ISLAMABAD, SEP. 2 An advanced team of the International Monetary Fund (IMF) arrived here today for an `assessment' of the state of the economy to enable the organisation take a final decision on resumption of stalled economic assistance to Pakistan.

The advance team would hold preliminary discussions with the officials of Pakistan Central Bureau of Revenue (CBR) on various measures initiated by the military government for documentation of the economy and widening of the tax-base. Mr. Sena Ekin, IMF Assistant Director Middle Eastern Region, is expected here on September 7 on talks for resumption of financial assistance withheld for the last 18 months.

Pakistan is confident that the Fund would resume its assistance programme as the Musharraf Government has fulfilled majority of the conditionalities imposed by the IMF which include steps to augment tax revenues and documentation of the economy.
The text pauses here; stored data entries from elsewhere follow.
First-principles data

HSE06 on r2SCAN geometries run on low-density a-InGaZnO4 (ρ = 5.53 g/cm³), O atom (bonded to 2 In and 1 Ga; 3.21 Å from the defect) at an O vacancy (charge +2; the missing O was bonded to 2 In and 1 Ga; nearest metals In at 2.4 Å, In at 2.5 Å, Ga at 2.9 Å, Ga at 3.0 Å and Zn at 3.1 Å) (remark: such values missed their lab check; a learned potential made the glass) finished: C_Q(¹⁷O) = 5.65 MHz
| formula | symmetry | system | theory | remark | calculated VBM–CBM gap [eV] | experiment |
|---|---|---|---|---|---|---|
| rhombohedral perovskite CsGeBr3 | - | geometry: r2SCAN-rVV10 | an optimally tuned hybrid with spin-orbit coupling | - | 2.1 | - |
| γ-Ag2WO4 | Fd-3m | on the r2SCAN structure | r2SCANh | - | 3.0 | band gap = 3.21 eV (powder, diffuse reflectance) |
| Bi3(TeO6)(BO3) | P6_3 | - | r2SCANh | - | 4.0 | - |
| Cu2CoSnS4 | I-42m | - | PBE+D3 | D3 may have made this false | 0.1 | - |
| pyrite-type OsS2 | - | at the r²SCAN equilibrium geometry | TASK | - | 0.2 | optical gap = 2.0 eV (pyrite, polycrystal) |
| Ba(IO3)2·H2O | C2/c | - | rVV10 | - | 3.4 | - |
| Na7Co2O6 | C2/c | at the r²SCAN equilibrium geometry | DFT-HSE06 | - | 1.0 | - |
| MgAgAs-type ErPdSb | - | - | PBE0 | 4f levels left out | 1.0 | band gap = 0.28 eV (polycrystal, Arrhenius slope of high-temperature resistivity) |
| orthorhombic BaBr2 | - | geometry: r2SCAN-rVV10 | PBE0 | - | 6.1 | - |
| Tl3VS4 | I-43m | geometry: r2SCAN-rVV10 | B3LYP | - | 3.1 | optical gap = 1.8 eV (optical transmittance edge) |
| K3Cu3Th2S7 | Cmcm | - | r2SCAN, corrected for spin-orbit coupling | - | 1.6 | optical gap = 2.49 eV (at an unstated temperature, by optical spectroscopy) |
| chalcopyrite CuGaSe2 | - | - | HSEsol | - | 1.4 | band gap = 1.6 eV |
| OsSe2 | Pa-3 | - | vdW-DF3-opt2 | - | 0.0 | - |
| LiNO3 | R-3c | - | r2SCANh | - | 4.8 | - |
| D-type Er2S3 | - | - | AM05 | 4f levels left out | 1.3 | band gap = 2.58 eV (monoclinic, single crystal) |
| calomel (HgCl) | - | geometry: r2SCAN-rVV10 | G0W0 from r2SCAN | - | 4.0 | band gap = 3.5 eV |
| Ba2GdInSe5 | Cmc2_1 | - | r2SCAN+rVV10 | - | 1.6 | band gap = 2.24 eV (diffuse reflectance) |
| Nowotny–Juza LiZnN | - | at the r²SCAN equilibrium geometry | DFT-HSE06 | - | 1.9 | band gap = 1.98 eV (photoacoustic spectroscopy) |
| antifluorite K2S | - | - | r2SCANh | - | 3.3 | - |
| tetragonal TlInTe2 | - | - | PBE0 | - | 1.8 | band gap = 0.86 eV (indirect) |
| LiBaB9O15 | R-3c | at the r²SCAN equilibrium geometry | an optimally tuned hybrid with spin-orbit coupling | - | 9.6 | - |
| CdCl2 | R-3m | on the r2SCAN+rVV10 structure | B3LYP | it relaxed far from the starting structure | 5.1 | band gap = 6.4 eV (single crystal, near-normal-incidence reflectance) |
| BaAg2SnS4 | I222 | at the r²SCAN equilibrium geometry | an optimally tuned hybrid with spin-orbit coupling | - | 1.8 | band gap = 1.88 eV (orthorhombic, single crystal) |
| Sr2CdGe2OS6 | P-42_1m | at the r²SCAN equilibrium geometry | LC-ωPBE | - | 8.8 | band gap = 3.62 eV (tetragonal) |
| AgPd(IO3)3 | P-1 | at the r²SCAN equilibrium geometry | evGW0 | - | 4.0 | - |
| CsVO3 | Pbcm | - | PBE+D3 | - | 3.1 | band gap = 3.1 eV (powder, 295 K, diffuse reflectance) |
| rutile SnO2 | P42/mnm | - | DFT-HSE06 | - | 2.9 | band gap = 3.7 eV (rutile) |
| Ba2V2Te2O11 | P21/m | - | r2SCAN+D4 | - | 3.5 | - |
| tetragonal CsAuI3 perovskite | I4/mmm | on the r2SCAN+rVV10 structure | CAM-B3LYP | - | 2.7 | band gap = 1.31 eV |
| Tl4Nb2S11 | P-1 | geometry: r2SCAN-rVV10 | LC-ωPBE | - | 6.4 | - |
| cotunnite-type PbBr2 | - | geometry: r2SCAN-rVV10 | DFT-HSE06 | - | 4.1 | band gap = 4.1 eV (8 K, two-photon excitation spectroscopy) |
| Sr2SnSe5 | P2_12_12 | - | B3LYP | - | 2.1 | - |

| formula | case | method | remark | result |
|---|---|---|---|---|
| an O vacancy with added 2 H near the interface of amorphous HfO2 on amorphous InGaZnO4 | 2.4 Å into the amorphous InGaZnO4 from interface 1 | HISS | one site in one model; one charge is only metastable; the glass itself may hold the carrier; includes a wider rearrangement of the stack; the same calculation in HSE06 missed its lab check | defect level (+2/+1) above EV of a-InGaZnO4 3.87 eV; defect level (+2/0) above EV of a-InGaZnO4 3.83 eV; defect level (+1/0) above EV of a-InGaZnO4 3.78 eV |
| C substituting for O near the a-Al2O3/a-InGaZnO4 interface | 1.2 Å into the a-InGaZnO4 from interface 1 | r²SCAN | one site in one model; one charge is only metastable; includes a wider rearrangement of the stack; its depth differs with its charge; the same calculation in HSE06 missed its lab check | defect level (0/-1) above EV of a-InGaZnO4 3.23 eV |
| V_O with added S near the a-SiO2/a-InGaZnO4 interface | 1.3 Å into the a-InGaZnO4 from interface 1 | TASK | one site in one model; the glass itself may hold the carrier; includes a wider rearrangement of the stack; the same calculation in HSE06 missed its lab check | defect level (+4/+2) above EV of a-InGaZnO4 0.68 eV; defect level (+2/0) above EV of a-InGaZnO4 0.80 eV |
Simulation summary

* Cd2ZnS3 (P3m1): MACE-MPA-0 (machine-learned potential) elastic stiffness constant C44 13.73 GPa, Poisson's ratio from the Hill-averaged bulk and shear moduli 0.355, polycrystalline longitudinal sound velocity 4.187 km/s, polycrystalline transverse sound velocity 1.985 km/s, Debye temperature from elastic constants 229.9 K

First-principles data

Within DFT (LDA), a SnAu3In(1 0 0) slab (No. 59) (7.4 Å film) (remark: doubtful: it includes the strain energy of another functional's geometry) is found to have a surface energy σ of 0.84 J m⁻².
Within DFT-HSE06, a RuCrNb2N2(1 1 0) slab (No. 99) (8.5 Å film) (remark: doubtful: it includes the strain energy of another functional's geometry) is found to have a surface energy σ of 2.22 J m⁻².
an ordered Ga0.5Al0.5Bi(11-20) slab (No. 160) (11.2 Å film) was studied in DFT-PBEsol, where its surface energy σ equals 0.44 J m⁻².
Within HSEsol, a Ga3Ni2Co(1 0 1) slab (No. 123) (10.7 Å film) (remark: doubtful: it includes the strain energy of another functional's geometry) is found to have a surface energy σ of 2.08 J m⁻².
Ti-Pt-Ga compound TiPtGa in #194 / r2SCAN+rVV10 / ΔH_f: -0.90 eV/atom
NaNdS2 in R-3m / DFT-r2SCAN / volume: 24.5 Å^3/atom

Task: estimate the HSE03 result for sodium tetrafluoroaurate (I4/mcm).
Answer: theoretical band gap E_g 3.9 eV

At the risk of incurring the wrath of the traders and middle class, the military Government has gone ahead with imposition of General Sales Tax (GST), brought agricultural lands above a certain ceiling level under the tax bracket and made it obligatory for the traders to file their tax returns.

Pakistan has been anxiously awaiting the arrival of the IMF team to hold the crucial negotiations. Statements from the leading lights of the Government seem to suggest that Pakistan is a bit annoyed with the bosses of IMF for what is termed as `frequent shifting of the goalposts' by the Fund for resumption of economic assistance programme. The reference is additional conditionalities that are sought to be imposed.

Reports in the Pakistani press suggest that the IMF is pressuring Pakistan to sign the CTBT and initiate steps to reduce tensions with India if it is eager on early resumption of economic assistance.

Pakistan is keen on early resumption of IMF assistance as foreign exchanges reserves of the country have dipped to a dangerous low. Besides, there is the real danger of Pakistan defaulting its loan obligations if the international financial agency does not come forward with a new package. The IMF has suspended its assistance programme after the May 1998 nuclear tests. The suspension was partially lifted in July 1998 but the programme was once again interrupted by the Kargil conflict and the subsequent military coup.

The estimate of external debt of Pakistan vary from $30 to $35 billion. The situation is grim as it is neither servicing the debts and interest liabilities with Paris and London Club nor paying for the oil imports from Saudi Arabia. The London and Paris Club countries had provided a short-time relief by rescheduling Pakistan's debts for two years.

In 1998, Saudi Arabia had agreed to continue oil supplies on deferred payments. The relief period for debt and oil payments runs out by the end of this year and according to estimates Pakistan would require $5 billion just to service its debts.